Robust and Scalable Autonomous Reinforcement Learning in Irreversible Environments

Sang-Hyun Lee

Published: 03 Dec 2025, Last Modified: 19 Apr 2026Advances in Neural Information Processing SystemsEveryoneCC BY 4.0

Abstract: Reinforcement learning (RL) typically assumes repetitive resets to provide an agent with diverse and unbiased experiences. These resets require significant human intervention and result in poor training efficiency in real-world settings. Autonomous RL (ARL) addresses this challenge by jointly training forward and reset policies. While recent ARL algorithms have shown promise in reducing human intervention, they assume narrow support over the distributions of initial or goal states and rely on task-specific knowledge to identify irreversible states. In this paper, we propose a robust and scalable ARL algorithm, called RSA, that enables an agent to handle diverse initial and goal states and to avoid irreversible states without task-specific knowledge.
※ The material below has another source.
First-principles data

crystal; case; functional; remark; result
Ru in place of one Nb atom 4.6 Å below the Nb(110) surface; -; BEEF-vdW on rescaled rev-vdW-DF2 geometries; the same calculation in rev-vdW-DF2 missed its lab check on pure metals; reaction energy ΔE for host + Ru(s) → Ru-substituted host + Nb(s) -1.07 eV
N in place of one Ru atom in the top plane of the Ru(0001) surface; N relaxes off the site; RPBE on rescaled rev-vdW-DF2 geometries; "the same calculation in rev-vdW-DF2 missed its lab check on pure metals; metastable, as the impurity lies lower away from the site"; "substitutional incorporation energy (N source: gaseous NH3 minus 3/2 H2, Ru sink: crystalline Ru) 1.87 eV; segregation energy E_seg with respect to the same type of site at a depth of 4.2 Å (negative if this site is favoured) -2.46 eV"
Cl in place of one Si atom 4.4 Å below the Si-terminated tetragonal WSi2(112) surface; -; BEEF-vdW on rescaled rev-vdW-DF2 geometries; the same calculation in rev-vdW-DF2 missed its lab check on pure metals; substitution energy of Cl for Si (Cl referenced to gas-phase HCl minus ½ H2, Si to solid Si) 4.28 eV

RSA generates a curriculum by identifying informative states based on the learning progress of an agent. We hypothesize that informative states are neither overly difficult nor trivially easy for the agent being trained. To detect and avoid irreversible states without task-specific knowledge, RSA encodes the behaviors exhibited in those states rather than the states themselves. Experimental results demonstrate that RSA outperforms existing ARL algorithms with fewer manual resets in both reversible and irreversible environments.